Background: Data science is a process by which some data are feed to a machine and it will give us output on the basis of data’s that is fed on it, particularly called Machine Learning. We know that houses with more rooms have higher prices, though a lot of factors are being act there at same time such as no. of windows, transport facilities, etc. House besides with lower class workers (higher ‘LSTAT’1 value) will worth less [1]. Similarly, neighborhoods with more students to teacher’s ratio (higher ‘PTRATIO’2 value) will be worth less [2]. If people earn less money it is, that their houses are worth less. They are inversely proportional variables.

Objectives: To build a ML model which can perform and predict prices of houses from the trained and tested data from houses in suburbs of Boston, Massachusetts. This model can act as someone like a real estate agent whose work is to analyses these on a daily basis.

Methodology: It is necessary to split the total data into training and testing part for better performance of the model. Usually at a ratio of 80:20 we are dividing the data’s in two mentioned parts. Here we will calculate the coefficient of determination [3] i.e. R², to analyses the model’s performance. . Usually R² range from 0 to 1, which means the percentage of squared correlation between the predicted and actual values of the target variable. A model with an R² of 1 exactly predicts the target variable. Any value between 0 and 1 indicates what percentage of the target variable.
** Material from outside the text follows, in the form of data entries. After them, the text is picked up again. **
{"formula": "SnSeTe", "case": "freestanding sheet", "xc": "GGA-PBE", "remark": "doubtful", "workfunction [eV]": 5.04}
{"formula": "antiperovskite Fe3GaN", "sg": "Pm-3m", "case": "spins ferromagnetic", "xc": "revPBE", "remark": "doubtful: it includes the strain energy of another functional's geometry", "formation energy from the elements [eV per atom]": -0.06}
{"formula": "LuAl₃N₄", "sg": "P3m1", "xc": "r²SCAN", "theoretical bandgap [eV]": 3.34}
{"formula": "FeBN₂", "sg": "P-3m1", "xc": "rev-vdW-DF2", "theoretical bandgap [eV]": 0.00}
{"formula": "NiAgAl₂", "sg": "R3m", "case": "(0001) in-plane biaxial strain of +3%", "xc": "GGA-PBE", "density of states within about 0.2 eV of the Fermi energy [states/eV per atom]": 0.538, "average vF [10⁵ m/s]": 5.341, "mean in-plane stress (negative in compression) [GPa]": 4.384}
{"formula": "ZrTa₃Si₂", "sg": "Pmc2₁", "case": "(001) in-plane biaxial strain of +1.5%", "xc": "GGA-PBE", "average volume per atom [Å^3/atom]": 17.3}
{"formula": "trigonal Te", "sg": "P3₂21", "experiment": "highest zone-centre phonon 141 cm⁻¹ (Raman at room temperature)", "xc": "PBEsol+D3", "remark": "without LO-TO splitting", "highest optical phonon frequency at Γ [cm⁻¹]": 128}
{"formula": "ScCu₂GaO₄", "sg": "P-3m1", "xc": "PBE+U", "average volume per atom [Å^3/atom]": 12.3}
{"formula": "LiCaAgAl", "sg": "F-43m", "case": "at 10 GPa", "xc": "GGA-PBEsol", "theoretical bandgap [eV]": 0.00}
{"formula": "Ti₃Si₃N₈", "sg": "Pm", "xc": "HSE", "theoretical direct band gap [eV]": 3.074}
{"formula": "InSc₃O₆", "sg": "R-3", "xc": "MACE-MPA-0 (machine-learned potential)", "C44 [GPa]": 77.29, "VRH Poisson's ratio": 0.300, "polycrystalline longitudinal sound velocity [km s⁻¹]": 7.543, "vt (polycrystal) [km s⁻¹]": 4.031, "θD^el [K]": 580.5}
{"formula": "α-GeTe", "sg": "R3m", "case": "-1.2% uniaxial strain along [0001]", "xc": "GGA-PBE", "lowest q = 0 optical phonon frequency ν_opt (minus sign if imaginary) [cm⁻¹]": 112.6}
{"formula": "Ag₂NiSn", "sg": "Fm-3m", "xc": "GGA-PBEsol", "a [Å]": 6.396, "density [g/cc]": 9.979, "average nearest-neighbor distance [Å]": 2.770}
{"formula": "Ge₃Si", "sg": "R3m", "case": "(0001) in-plane biaxial strain of -0.75%", "xc": "GFN1-xTB (tight binding)", "remark": "doubtful: the gap is so narrow that the bands may be crossed or inverted", "theoretical bandgap [eV]": 0.12}
{"formula": "HfZrS2Se2", "case": "sheet, +2% biaxial strain in its plane", "xc": "optB86b-vdW", "electron affinity (EA) [eV]": 5.24}
{"formula": "YSn2Pb", "sg": "P4/mmm", "xc": "GGA-PBE", "formation energy from the elements [eV per atom]": -0.38}
{"formula": "PdSb", "sg": "P6₃/mmc", "case": "wurtzite-type initial configuration", "xc": "LDA (VWN)", "remark": "doubtful: it includes the strain energy of another functional's geometry", "total energy with respect to the P63/mmc structure [meV per atom]": 327.8}
{"formula": "MnCo₂", "sg": "P-3m1", "xc": "r²SCAN", "remark": "doubtful: it includes the strain energy of another functional's geometry", "formation energy from the elements [eV per atom]": 0.44}
{"formula": "Sn₂CGe", "sg": "P-4m2", "xc": "PET-OMAD-S (machine-learned potential)", "B0 [GPa]": 78}
{"formula": "W₃GeSi₅", "sg": "Cm", "case": "uniaxial strain ε = -1.5% along [010]", "xc": "LDA", "strain energy Es [meV per atom]": 4.576, "uniaxial stress (tension positive) [GPa]": -7.344}
{"formula": "zinc-blende ZnSe", "case": "(001) in-plane biaxial strain of +1.2%", "experiment": "unstrained ZnSe (F-43m): electron mass 0.13 m_e", "xc": "GGA-PBEsol", "average electron effective mass [m0]": 0.09}
{"formula": "GaAl₂As₃", "sg": "P3m1", "case": "(0001) in-plane biaxial strain of +1.2%", "xc": "GGA-PBEsol", "remark": "without LO-TO splitting", "highest optical phonon frequency at Γ [cm⁻¹]": 365}
{"formula": "SiTe₂", "sg": "I-42d", "xc": "GGA-PBEsol", "remark": "without LO-TO splitting", "highest optical phonon frequency at Γ [cm⁻¹]": 374}
{"formula": "rock-salt CdS", "sg": "Fm-3m", "experiment": "CdS (hexagonal, P63mc): formation enthalpy -161.9 kJ/mol, or -0.839 eV/atom", "xc": "GGA-PBEsol", "formation energy from the elements [eV per atom]": -0.56}
{"formula": "Sn₅S₂Se₃", "sg": "C2/m", "xc": "GGA-PBEsol", "density [g/cc]": 5.917, "average nearest-neighbor distance [Å]": 2.899, "a [Å]": 13.73, "lattice parameter b [Å]": 4.147, "lattice parameter c [Å]": 10.12, "interaxial angle β in the conventional cell [°]": 119.4}
{"formula": "Ru₃Cu", "sg": "Pmm2", "xc": "GGA-PBEsol", "lowest q = 0 optical phonon frequency ν_opt (minus sign if imaginary) [cm⁻¹]": 129.8}
{"formula": "InGaN2", "sg": "P-4m2", "case": "+1% biaxial strain in the (001) plane", "experiment": "In0.5Ga0.5N (alloy, wurtzite, P63mc): band gap 1.75 eV (film, 295 K, optical absorption)", "xc": "r²SCAN+D4", "theoretical direct band gap [eV]": 0.677}
{"formula": "Co4GeBi", "sg": "P-6m2", "xc": "GGA-PBE", "average volume per atom [Å^3/atom]": 13.5}
{"formula": "Na4RuIrO6", "sg": "C2", "case": "+0.5% uniaxial strain along [100]", "xc": "GGA-PBEsol", "average volume per atom [Å^3/atom]": 11.2}
{"formula": "BaAlGe", "sg": "P-6m2", "xc": "PET-MAD-S 1.6 (machine-learned potential)", "remark": "without LO-TO splitting", "highest optical phonon frequency at Γ [cm⁻¹]": 340}
{"formula": "In₃V₃N₈", "sg": "Pm", "case": "(001) in-plane biaxial strain of +3.6%", "xc": "GGA-PBE", "remark": "doubtful", "hole effective mass mh* harmonically averaged over directions [m0]": 1.573}
{"formula": "TiSi₂O₆", "sg": "C2", "case": "(100) in-plane biaxial strain of +0.5%", "xc": "GGA-PBEsol", "remark": "doubtful", "average electron effective mass [m0]": 5.36}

Results and discussion: After we split the data into k partitions of equal size. For each partition i, we train the model on the remaining k-1 parameters and evaluate it on partition i.e., The final score is the average of the K scores obtained.

Conclusions and future work: Now that we use these results to discuss whether the built model can or cannot be used in a real- world. It is fair to say that generally to estimate or predict the price of an individual home based on the properties of the its neighborhood. In the same neighborhood there can be huge differences in prices.

January 28, 2022